**Activity:** According to the documentation on fitting the random-effects model, how must the death of cell "A" be coded in rct.lst?

Fit the random-effects model
Description
This function builds the design matrix of the random-effects model and returns the fitted values and the corresponding statistics.
Usage
fit.re(
theta_0,
Y,
rct.lst,
maxit = 10000,
factr = 1e+07,
pgtol = 1e-08,
lmm = 100,
maxemit = 100,
eps = 1e-05,
trace = TRUE,
verbose = TRUE
)
Arguments
theta_0 |
A p-dimensional vector parameter as the initial guess for the inference. |
Y |
A 3-dimensional array whose dimensions are the time, the cell type and the clone respectively. |
rct.lst |
list of biochemical reactions. A differentiation move from cell type "A" to cell type "B" must be coded as "A->B" Duplication of cell "A" must be coded as "A->1" Death of cell "A" must be coded as "A->0" |
maxit |
maximum number of iterations for the optimization step. This argument is passed to optim() function. Details on "maxit" can be found in "optim()" documentation page. |
factr |
controls the convergence of the "L-BFGS-B" method. Convergence occurs when the reduction in the objective is within this factor of the machine tolerance. Default is 1e7, that is a tolerance of about 1e-8. This argument is passed to optim() function. |
pgtol |
helps control the convergence of the "L-BFGS-B" method. It is a tolerance on the projected gradient in the current search direction. This defaults to zero, when the check is suppressed. This argument is passed to optim() function. |
lmm |
is an integer giving the number of BFGS updates retained in the "L-BFGS-B" method, It defaults to 5. This argument is passed to optim() function. |
maxemit |
maximum number of iterations for the expectation-maximization algorithm. |
eps |
relative error for the value x and the objective function f(x) that has to be optimized in the expectation-maximization algorithm. |
trace |
Non-negative integer. If positive, tracing information on the progress of the optimization is produced. This parameter is also passed to the optim() function. Higher values may produce more tracing information: for method "L-BFGS-B" there are six levels of tracing. (To understand exactly what these do see the source code: higher levels give more detail.) |
verbose |
(defaults to TRUE) Logical value. If TRUE, then information messages on the progress of the algorithm are printed to the console. |
Value
A 3-length list. First element is the output returned by "optim()" function (see "optim()" documentation for details)

**Record set:**
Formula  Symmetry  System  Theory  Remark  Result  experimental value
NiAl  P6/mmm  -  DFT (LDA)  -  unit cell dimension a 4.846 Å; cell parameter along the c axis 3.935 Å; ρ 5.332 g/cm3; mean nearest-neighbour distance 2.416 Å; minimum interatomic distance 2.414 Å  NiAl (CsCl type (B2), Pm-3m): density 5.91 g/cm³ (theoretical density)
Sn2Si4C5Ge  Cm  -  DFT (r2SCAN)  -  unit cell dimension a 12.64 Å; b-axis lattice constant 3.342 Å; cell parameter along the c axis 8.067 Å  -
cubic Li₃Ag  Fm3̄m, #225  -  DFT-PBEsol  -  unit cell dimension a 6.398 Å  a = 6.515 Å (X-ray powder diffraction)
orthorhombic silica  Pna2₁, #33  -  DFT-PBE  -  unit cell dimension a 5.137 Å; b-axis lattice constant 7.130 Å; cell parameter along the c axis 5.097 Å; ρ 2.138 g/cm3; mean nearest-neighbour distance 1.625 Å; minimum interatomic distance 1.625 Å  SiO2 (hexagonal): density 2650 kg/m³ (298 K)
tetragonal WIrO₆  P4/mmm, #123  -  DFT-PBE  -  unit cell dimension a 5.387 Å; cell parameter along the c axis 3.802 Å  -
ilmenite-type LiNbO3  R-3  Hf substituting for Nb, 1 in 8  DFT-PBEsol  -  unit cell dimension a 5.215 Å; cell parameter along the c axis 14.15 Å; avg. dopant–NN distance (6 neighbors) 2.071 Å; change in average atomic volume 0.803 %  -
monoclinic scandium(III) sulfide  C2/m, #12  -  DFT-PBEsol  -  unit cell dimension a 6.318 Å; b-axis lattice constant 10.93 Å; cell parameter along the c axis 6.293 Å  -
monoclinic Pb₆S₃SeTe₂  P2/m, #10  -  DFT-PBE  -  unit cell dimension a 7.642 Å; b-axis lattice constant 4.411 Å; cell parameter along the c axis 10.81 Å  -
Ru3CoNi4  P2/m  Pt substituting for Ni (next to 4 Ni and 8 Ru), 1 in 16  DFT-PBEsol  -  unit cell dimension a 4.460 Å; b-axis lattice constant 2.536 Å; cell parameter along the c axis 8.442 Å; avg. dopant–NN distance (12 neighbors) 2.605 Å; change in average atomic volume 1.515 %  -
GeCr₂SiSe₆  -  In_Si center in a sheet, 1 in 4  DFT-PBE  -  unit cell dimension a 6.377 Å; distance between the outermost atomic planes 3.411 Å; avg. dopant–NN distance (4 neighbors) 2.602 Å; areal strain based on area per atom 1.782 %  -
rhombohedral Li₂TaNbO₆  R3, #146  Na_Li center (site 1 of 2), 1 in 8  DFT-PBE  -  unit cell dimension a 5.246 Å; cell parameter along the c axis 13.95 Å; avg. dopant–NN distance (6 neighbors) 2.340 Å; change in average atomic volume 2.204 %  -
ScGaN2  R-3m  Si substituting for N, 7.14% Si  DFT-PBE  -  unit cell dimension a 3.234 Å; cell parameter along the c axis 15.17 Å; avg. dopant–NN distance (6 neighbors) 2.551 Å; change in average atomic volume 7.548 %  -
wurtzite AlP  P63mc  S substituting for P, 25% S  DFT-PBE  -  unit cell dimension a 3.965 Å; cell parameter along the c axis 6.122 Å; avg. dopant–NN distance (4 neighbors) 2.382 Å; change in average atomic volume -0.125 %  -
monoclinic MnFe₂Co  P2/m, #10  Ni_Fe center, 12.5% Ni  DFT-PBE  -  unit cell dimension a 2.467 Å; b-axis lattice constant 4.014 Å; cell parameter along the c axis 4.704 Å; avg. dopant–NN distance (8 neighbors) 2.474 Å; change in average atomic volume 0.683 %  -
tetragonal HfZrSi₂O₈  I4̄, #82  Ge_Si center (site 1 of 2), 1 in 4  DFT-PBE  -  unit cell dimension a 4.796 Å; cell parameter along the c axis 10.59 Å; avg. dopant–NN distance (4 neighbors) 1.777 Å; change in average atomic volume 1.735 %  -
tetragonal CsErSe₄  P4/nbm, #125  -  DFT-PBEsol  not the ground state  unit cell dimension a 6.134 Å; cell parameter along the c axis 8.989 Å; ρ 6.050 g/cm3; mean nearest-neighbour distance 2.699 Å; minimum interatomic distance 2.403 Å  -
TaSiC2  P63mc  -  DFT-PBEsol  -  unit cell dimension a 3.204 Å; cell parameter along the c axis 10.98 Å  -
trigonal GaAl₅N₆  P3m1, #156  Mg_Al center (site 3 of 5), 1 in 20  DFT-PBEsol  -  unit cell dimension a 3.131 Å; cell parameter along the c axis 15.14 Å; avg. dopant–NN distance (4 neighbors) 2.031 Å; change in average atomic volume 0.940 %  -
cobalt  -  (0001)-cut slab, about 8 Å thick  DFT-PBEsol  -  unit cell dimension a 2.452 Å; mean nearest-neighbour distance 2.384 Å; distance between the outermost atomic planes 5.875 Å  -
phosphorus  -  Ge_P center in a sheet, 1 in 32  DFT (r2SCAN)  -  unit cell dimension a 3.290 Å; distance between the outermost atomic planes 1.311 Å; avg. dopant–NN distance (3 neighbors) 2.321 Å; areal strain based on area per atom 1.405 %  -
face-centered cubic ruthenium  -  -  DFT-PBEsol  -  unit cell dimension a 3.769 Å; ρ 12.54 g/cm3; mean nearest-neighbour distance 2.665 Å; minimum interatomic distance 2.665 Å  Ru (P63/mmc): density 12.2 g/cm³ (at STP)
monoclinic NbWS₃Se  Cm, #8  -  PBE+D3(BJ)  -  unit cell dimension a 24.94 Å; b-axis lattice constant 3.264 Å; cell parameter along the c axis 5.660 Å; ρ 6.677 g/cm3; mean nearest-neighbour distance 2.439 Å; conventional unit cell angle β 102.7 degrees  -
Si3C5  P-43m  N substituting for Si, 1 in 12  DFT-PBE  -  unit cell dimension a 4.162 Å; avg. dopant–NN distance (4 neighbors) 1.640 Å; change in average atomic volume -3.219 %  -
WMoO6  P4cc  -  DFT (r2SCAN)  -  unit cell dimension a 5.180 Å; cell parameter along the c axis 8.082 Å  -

**Result of the exercise:** It must be coded as "A->0".